In recent decades many churches have moved from having the Scripture preached with authority to a watered down “talk” so committed to connection and amateurism that it completely lacks authority. While the “watery talk” may have proved ineffective in achieving anything other than a voluntary social club under the name of church, we need to think carefully about the authority that we have as a preacher. Again, reading Al Mohler’s, He Is Not Silent, I see a brief list worth mentioning for your thoughts.
Three forms of false authority of which we should beware:
1. Professional Authority. The task of preaching and teaching the Bible is not a professional task identifiable by degrees and letters after the name. While I would encourage many people to pursue the benefits of formal training, I never suggest that an academic qualification qualifies someone for ministry – the biblical standards are clearly spelled out, for example, in the Pastoral Epistles. Some churches despise formal training (often out of bad past experiences with apparently arrogant graduates, and often because of insecurity among the present leaders). Other churches simply ignore any higher qualification earned (which still seems a bit unfortunate considering what it takes to get through it!) On the other hand, some churches honor the degree as if it confers authority for ministry, which is missing the point of formal training. We don’t need to ignore or despise academic qualifications, but let’s not grant authority based on them either.
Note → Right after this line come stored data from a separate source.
Computed values

formula	symmetry	case	theory	remark	result
tetragonal ordered Mg$_{0.25}$Hg$_{0.25}$Cd$_{0.5}$Se	I$\bar{4}$2m	point defect La$_{\mathrm{Hg}}$, in the growth that favours it most	r2SCAN+rVV10 with HSE06 band edges	-	E$_{form}$ at the VBM (q = +1) 0.27 eV; E$_{form}$ at the VBM (q = 0) 1.86 eV
InAsS3	Cmc21	S on As's site, in the growth that favours it most	r2SCAN+rVV10 with HSE06 band edges	-	E$_{form}$ at the VBM (q = +1) 0.53 eV; E$_{form}$ at the VBM (q = 0) 1.03 eV; E$_{form}$ at the VBM (q = -1) 1.53 eV
CuAu-ordered Ga$_{0.5}$Al$_{0.5}$N	-	point defect Al$_{\mathrm{Ga}}$, in the growth that favours it most	r2SCAN with HSE06 band edges	-	E$_{form}$ at the VBM (q = 0) -0.03 eV
orthorhombic ScInS$_{3}$	Cmc2$_{1}$	point defect V$_{\mathrm{In}}$, in the growth that favours it most	r2SCAN+rVV10 with HSE06 band edges	-	E$_{form}$ at the VBM (q = +3) 0.87 eV; E$_{form}$ at the VBM (q = +2) 0.97 eV; E$_{form}$ at the VBM (q = +1) 1.17 eV; E$_{form}$ at the VBM (q = 0) 2.78 eV; E$_{form}$ at the VBM (q = -1) 3.26 eV; E$_{form}$ at the VBM (q = -2) 4.90 eV
ThNBr	P4/nmm	Nb on Th's site, in the growth that favours it most	r2SCAN+rVV10 with HSE06 band edges	-	E$_{form}$ at the VBM (q = +1) -0.31 eV; E$_{form}$ at the VBM (q = 0) 1.52 eV; E$_{form}$ at the VBM (q = -1) 4.86 eV; E$_{form}$ at the VBM (q = -2) 8.65 eV; E$_{form}$ at the VBM (q = -3) 12.91 eV
Ca2ThSi8O20	I422	F on O's site, site 16k at 0.11 0.26 0.92, in the growth that favours it most	r2SCAN with HSE06 band edges	-	E$_{form}$ at the VBM (q = +1) -3.17 eV; E$_{form}$ at the VBM (q = 0) 2.40 eV; E$_{form}$ at the VBM (q = -1) 7.19 eV
tungstenite (WS$_{2}$)	P6$_{3}$/mmc	point defect Sb$_{\mathrm{S}}$, in the growth that favours it most	r2SCAN+rVV10 with HSE06 band edges	-	E$_{form}$ at the VBM (q = 0) 1.68 eV; E$_{form}$ at the VBM (q = -1) 1.77 eV
monoclinic HfS$_{3}$	P2$_{1}$/m	point defect V$_{\mathrm{Hf}}$, in the growth that favours it most	r2SCAN+rVV10 with HSE06 band edges	-	E$_{form}$ at the VBM (q = -1) 3.89 eV; E$_{form}$ at the VBM (q = -2) 5.22 eV; E$_{form}$ at the VBM (q = -3) 7.36 eV
rhombohedral CdGaAsS	R3m	point defect V$_{\mathrm{S}}$, in the growth that favours it most	r2SCAN with HSE06 band edges	-	E$_{form}$ at the VBM (q = +2) 0.45 eV; E$_{form}$ at the VBM (q = +1) 1.15 eV; E$_{form}$ at the VBM (q = 0) 1.08 eV; E$_{form}$ at the VBM (q = -1) 2.77 eV; E$_{form}$ at the VBM (q = -2) 4.53 eV
monoclinic GeSeS	P2$_{1}$/c	point defect Se$_{\mathrm{S}}$, in the growth that favours it most	r2SCAN+rVV10 with HSE06 band edges	-	E$_{form}$ at the VBM (q = +1) -0.14 eV; E$_{form}$ at the VBM (q = 0) 0.02 eV
cubic ordered Mg$_{0.25}$Cd$_{0.75}$S	P$\bar{4}$3m	point defect V$_{\mathrm{S}}$, in the growth that favours it most	r2SCAN+rVV10 with HSE06 band edges	-	E$_{form}$ at the VBM (q = +2) -1.01 eV; E$_{form}$ at the VBM (q = +1) 0.74 eV; E$_{form}$ at the VBM (q = 0) 1.57 eV; E$_{form}$ at the VBM (q = -1) 4.59 eV; E$_{form}$ at the VBM (q = -2) 7.83 eV
KCuZrS3	Cmcm	Cu on Zr's site, in the growth that favours it most	r2SCAN with HSE06 band edges	-	E$_{form}$ at the VBM (q = -3) 3.17 eV
CuAu-ordered Ga2SbAs	P-4m2	Si on Ga's site, in the growth that favours it most	r2SCAN+rVV10 with HSE06 band edges	-	E$_{form}$ at the VBM (q = +1) 0.26 eV; E$_{form}$ at the VBM (q = 0) 0.92 eV
orthorhombic ordered In$_{0.5}$Al$_{0.5}$N	Pna2$_{1}$	point defect N$_{\mathrm{In}}$, in equilibrium with the phases into which the crystal would decompose	r2SCAN with HSE06 band edges	-	E$_{form}$ at the VBM (q = +2) 4.38 eV; E$_{form}$ at the VBM (q = +1) 5.78 eV; E$_{form}$ at the VBM (q = 0) 6.78 eV; E$_{form}$ at the VBM (q = -1) 9.26 eV; E$_{form}$ at the VBM (q = -2) 12.13 eV
SrSiN2	P21/c	Si on N's site, site 4e at 0.28 0.73 0.12, in the growth that favours it most	r2SCAN with HSE06 band edges	further charges may be stable	E$_{form}$ at the VBM (q = +3) 1.61 eV; E$_{form}$ at the VBM (q = +2) 2.90 eV; E$_{form}$ at the VBM (q = +1) 3.41 eV; E$_{form}$ at the VBM (q = 0) 4.32 eV; E$_{form}$ at the VBM (q = -1) 6.18 eV
monoclinic AgInTeS	Cc	point defect F$_{\mathrm{Te}}$, in the growth that favours it most	r2SCAN+rVV10 with HSE06 band edges	-	E$_{form}$ at the VBM (q = +1) 0.66 eV; E$_{form}$ at the VBM (q = -1) 2.70 eV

2. Positional Authority. Do you lead in the church based on your title? This is also a false authority. Positional titles in church hierarchies are not the source of authority in preaching. This can come from the leader, or from the people in the church overstating the importance of a position. Somehow some people derive security and even identity from revering the pastor, the minister, the vicar, the whatever. But this is not the source of authority in our preaching. Mohler points to Acts 17:11 and the noble Bereans’ response to the Apostle Paul – good example.
3. Personal Authority. This is the “small c” charismatic leader who influences by sheer force of personality. Many churches fall for this, or create it for themselves. Again, beware. This should not be the source of authority in preaching.
We should preach with authority. Not an authority based on professional qualifications, nor positional titles, nor personal charisma. We should preach with the authority of God’s Word well understood, well explained, and well applied. The authority is not in us, but it should shine through in our lives and our words.